Abstract

Slavic linguistics, as other branches of linguistics, is becoming more and more actively involved in interdisciplinary research, expanding the subject area and methodology. These new subject areas include the identification of the cognitive foundations of speech practices using not only traditional, but also experimental linguistic methods. The authors also consider it important to employ new linguistic material in the analysis, including the results of the contact of Slavic languages with languages of other morphological types. The article presents experimental evidence of the influence of the native Tatar language, belonging to the Turkic language group, on the processing of grammatical forms of the second Russian language. The study is based on the data from a corpus study of the speech practices of Tatar-Russian bilinguals under Linguistic and Cultural Diversity of Southern Siberia: Interaction of Languages and Cultures Project. The patterns revealed in the analysis of corpus data allowed formulating hypotheses about the specificity of cognitive processing of units in the zones of greatest variation and testing them in a psycholinguistic behavioral experiment using oculographic equipment with eye movement fixation.
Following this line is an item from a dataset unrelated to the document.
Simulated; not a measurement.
{"formula": "Hf2Cu", "space_group": "I4/mmm", "property": "the formation energy and the cohesive energy", "method": {"name": "the RPA on formation and cohesion, starting from the crystal as relaxed in r²SCAN", "program": "VASP 6.6.1", "as_run": ["VASP calculated the energy by the RPA, with exact exchange, on r²SCAN's orbitals, for the structure that r²SCAN relaxed, and moved no atom."], "by_quantity": ["formation energy, cohesive energy: RPA"], "in_general": "Exact exchange plus correlation in the random-phase approximation (RPA), on r²SCAN's orbitals, for the relaxed crystal, its elements and most free atoms, without vibrations. It takes metals and magnets. In our tests it missed 41 measured formation enthalpies by 0.05 eV per atom on average, and r²SCAN by 0.07. Twelve light insulators' cohesive energies were 0.1 to 0.4 eV per atom below the measurements in Goldzak et al. (2022). VASP gives the exchange and correlation energies. In a second check, our DFT code repeats them for the crystal and most elements, but no free atom. Our own scripts combine and extrapolate runs with several cutoffs, k-meshes, boxes and frozen cores.", "caveats": ["The error is judged from the changes with the k-mesh and from tests against a second program. The cohesive energy's error also has an allowance for the free atoms, which is largest, and partly a guess, for an open d shell. Both errors leave out the RPA's own error.", "The RPA's orbitals, r²SCAN's and not PBEsol's, were chosen here partly because they matched measured energies and volumes slightly better, in tests that may have included this crystal."]}, "notes": ["VASP calculated the energy by the RPA, with exact exchange, on r²SCAN's orbitals, for the structure that r²SCAN relaxed, and moved no atom.", "The error is judged from the changes with the k-mesh and from tests against a second program. The cohesive energy's error also has an allowance for the free atoms, which is largest, and partly a guess, for an open d shell. Both errors leave out the RPA's own error. The calculations went as far as 216 k-points for Hf₂Cu, with reduced cutoffs on the finest mesh."], "values": {"formation_energy_by_the_RPA_in_eV_per_atom": -0.14, "cohesive_energy_by_the_RPA_in_eV_per_atom": 5.45}, "structure": {"cell": {"a": 3.159, "c": 11.143}, "sites": [["Hf", "4e", 0, 0, 0.344], ["Cu", "2a", 0, 0, 0]], "relaxed_in": "r²SCAN", "starting_structure": "a measured one from the Crystallography Open Database"}, "notes_on_the_results": {"notes": ["Formation energy by the RPA: −0.14 ± 0.03 eV per atom, from hcp Hf (space group P6_3/mmc) and fcc Cu (space group Fm-3m), whose energies were found beforehand. Solid Hf and Cu are as r²SCAN+rVV10 relaxed them.", "r²SCAN itself gives a formation energy of −0.153 eV per atom.", "Cohesive energy by the RPA: 5.45 ± 0.18 eV per atom, from free atoms, without zero-point motion. For comparison, it gives 6.3 ± 0.3 for hcp Hf and 3.26 for fcc Cu, in eV per atom.", "r²SCAN itself gives a cohesive energy of 5.69 eV per atom. All of these leave out spin–orbit coupling, which lowers a free atom of Hf, whose shell is open. That alone would make a measured cohesive energy lower."], "on_the_method": {"uncertainty_of_the_calculation": {"formation energy": "0.03 eV per atom", "cohesive energy": "0.18 eV per atom"}}}, "run_times": {"this_calculation": ["Choice of k-meshes: 1 s on 4 vCPUs (AMD EPYC).", "VASP, r²SCAN ground state (3 atoms, 18×18×18 k-mesh): 3.2 min on 16 vCPUs (AMD EPYC).", "VASP, RPA@r²SCAN total energy with its ground state (3 atoms, 3×3×3 k-mesh, 540 eV cutoff, all bands, 360 eV response cutoff): 13 min on 32 vCPUs (AMD EPYC).", "VASP, RPA@r²SCAN total energy at reduced cutoffs with its ground state, 2 runs (3 atoms, 400 eV cutoff, bands to 200 eV, 136 eV response cutoff): 71 s (3×3×3 k-mesh) and 2.7 min (4×4×4 k-mesh) on 16 vCPUs (AMD EPYC).", "VASP, RPA@r²SCAN total energy at reduced cutoffs with its ground state (3 atoms, 6×6×6 k-mesh, 400 eV cutoff, bands to 200 eV, 136 eV response cutoff): 13 min on 32 vCPUs (AMD EPYC).", "Together these used 15 vCPU-hours."]}}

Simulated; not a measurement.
{"formula": "Cd2P6O17", "space_group": "P2_1/c", "property": "relaxed structure and formation energy", "method": {"name": "r²SCAN", "program": "dft", "known_error": "On oxides and halides in our tests, it missed measured formation enthalpies by 0.07 eV per atom and volumes by 1% on average. Its competing phases and elements may have used any of our builds. Put on one zero, their energies agreed within 0.13 meV per atom in nine of ten, but about one magnetic run in fifty ended in another state."}, "notes": ["A learned potential took the relaxation's first steps, and DFT finished it. No distortion of lower symmetry was looked for, except any that an order of spins or orbitals brings, so the crystal may be unstable against one.", "The hull is built from a list of measured and predicted phases of these elements, in the same method. Most of those were relaxed by a learned potential and then loosely by DFT, which in a few left the potential's cell as it was.", "A label such as P1 counts that element's sites, in the structure's order.", "The formation energy is relative to hcp Cd, black P (measured enthalpies usually start from red P or else from white P, which lies higher) and O₂ molecules.", "Our list of phases has no other structure of this formula, so none was compared.", "The gap in r²SCAN is typically 20 to 30% too narrow, by our tests."], "structure": {"cell": {"a": 5.518, "b": 18.145, "c": 7.64, "beta": 111.66}, "sites": [["Cd", "4e", 0.4042, 0.0722, 0.6421], ["P", "4e", 0.0064, 0.0299, 0.1948], ["P", "4e", 0.2123, 0.6773, 0.0269], ["P", "4e", 0.2354, 0.6689, 0.4216], ["O", "2a", 0, 0, 0], ["O", "4e", 0.0115, 0.1178, 0.1578], ["O", "4e", 0.0136, 0.1275, 0.5345], ["O", "4e", 0.1019, 0.7402, 0.4605], ["O", "4e", 0.2392, 0.5117, 0.279], ["O", "4e", 0.2654, 0.0113, 0.3423], ["O", "4e", 0.3228, 0.6875, 0.2538], ["O", "4e", 0.442, 0.6651, 0.9751], ["O", "4e", 0.4503, 0.6396, 0.5841]], "relaxed_in": "r²SCAN", "before_relaxation": {"source": "a measured one from the Crystallography Open Database", "space_group": "P2_1/c", "cell": {"a": 5.486, "b": 18.082, "c": 7.58, "beta": 111.37}, "sites": [["Cd", "4e", 0.4031, 0.0724, 0.6439], ["P", "4e", 0.0091, 0.0299, 0.1927], ["P", "4e", 0.2092, 0.6777, 0.0249], ["P", "4e", 0.2379, 0.6684, 0.421], ["O", "2a", 0, 0, 0], ["O", "4e", 0.0145, 0.1174, 0.1563], ["O", "4e", 0.02, 0.131, 0.539], ["O", "4e", 0.1014, 0.7407, 0.4595], ["O", "4e", 0.2319, 0.5092, 0.2868], ["O", "4e", 0.2727, 0.012, 0.3439], ["O", "4e", 0.3147, 0.6859, 0.2483], ["O", "4e", 0.4334, 0.6646, 0.9672], ["O", "4e", 0.457, 0.638, 0.574]]}}, "values": {"formation_energy_eV_per_atom": -2.164, "energy_above_hull_meV_per_atom": 2, "cohesive_energy_eV_per_atom": 4.99, "band_gap_eV": 5.24, "gap_is_direct": false, "least_direct_gap_eV": 5.42, "density_g_per_cm3": 3.19, "volume_Å3_per_atom": 14.22, "magnetic_order": "none", "dimensions_of_bonding": 3, "is_polar": false, "nearest_neighbours_Å": {"P–O": 1.46, "Cd–O": 2.22}, "neighbours": {"Cd": "6 O at 2.22 to 2.40 Å [CdO₆ octahedron, angles 74 to 107°]", "P1, P2 and P3": "4 O at 1.46 to 1.63 Å", "O1": "2 P at 1.57 Å (180° apart)", "O2, O4 and O7": "2 P at 1.56 to 1.63 Å (125 to 138° apart)", "O3, O5, O8 and O9": "1 P at 1.46 to 1.48 Å and 1 Cd at 2.22 to 2.30 Å (P–O–Cd 136 to 169°)", "O6": "1 P at 1.50 Å and 2 Cd at 2.34 and 2.40 Å"}, "shortest_distances_of_other_pairs_Å": {"Cd–Cd": 3.79}, "lowest_mixture_of_other_formulas": [{"formula": "CdP4O11", "space_group": "P-1", "share_of_atoms": 0.64, "formation_energy_eV_per_atom": -2.159, "structure_is_from": "the Materials Project"}, {"formula": "CdP2O6", "space_group": "Pbca", "share_of_atoms": 0.36, "formation_energy_eV_per_atom": -2.176, "structure_is_from": "the Materials Project"}], "energy_above_that_mixture_meV_per_atom": 2}, "measured": ["Measured at an unlisted temperature: a = 5.486 Å, b = 18.082 Å, c = 7.580 Å and β = 111.37° (Koordinatsionnaya Khimiya 5, 268, 1979; COD 1529565). The relaxed volume is 1.5% larger. In the measured cell, the relaxed fractional coordinates put every atom within 0.10 Å of its measured place.", "Measured: volume 14.00 Å³/atom (diffraction)."], "notes_on_the_results": {"notes": ["Through its 6 O, Cd shares an edge with 1 Cd, and corners with 6 P. Through its 4 O, P1 shares corners with 3 Cd and 2 P (P–O–P 125 to 180°). Through its 4 O, P2 shares corners with 2 Cd and 2 P (P–O–P 132 to 138°). Through its 4 O, P3 shares corners with 1 Cd and 3 P (P–O–P 125 to 138°).", "The relaxed crystal is itself among the listed phases, one from the Materials Project, and the Materials Project or the COD lists a sample in its space group.", "No moments survive from a start with parallel spins.", "The band gap is indirect, from the zone-boundary point k = (0, 0.5, 0.5) to Γ. The least direct gap lies at Γ. Here k is in the reciprocal axes of the conventional cell."]}, "run_times": {"relaxation_and_ground_state": ["The learned potential PET-MAD, first guess at the structure, which DFT may not use (50 atoms): 21 s on 4 vCPUs (AMD EPYC).", "r²SCAN single point, 2 runs (50 atoms): 21 s (16 k-points, spin-polarised) and 22 s (60 k-points) on 16 vCPUs (AMD EPYC).", "r²SCAN relaxation (50 atoms, 16 k-points, 6 steps): 21 s on 16 vCPUs (AMD EPYC).", "r²SCAN single point with band energies, 2 runs (50 atoms, 16 k-points): 26 s (bands at 21 k-points) and 33 s (bands at 46 k-points) on 16 vCPUs (AMD EPYC).", "Together these used 34 vCPU-minutes."]}}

It was found that deviations from the speech standard of the Russian language manifest themselves both in the production and processing of speech. The most significant result has been obtained in the analysis of cognitive processing of locative constructions. The corpus research has revealed that bilinguals tend to skip a preposition or use a dependent noun in the nominative case. The statistical analysis has shown that the use of a noun in the nominative case with a preposition is processed slightly faster than when the preposition is omitted, so the use of the locative in the nominative case is dictated mainly by the structural features of the Turkic languages than by the omitted preposition.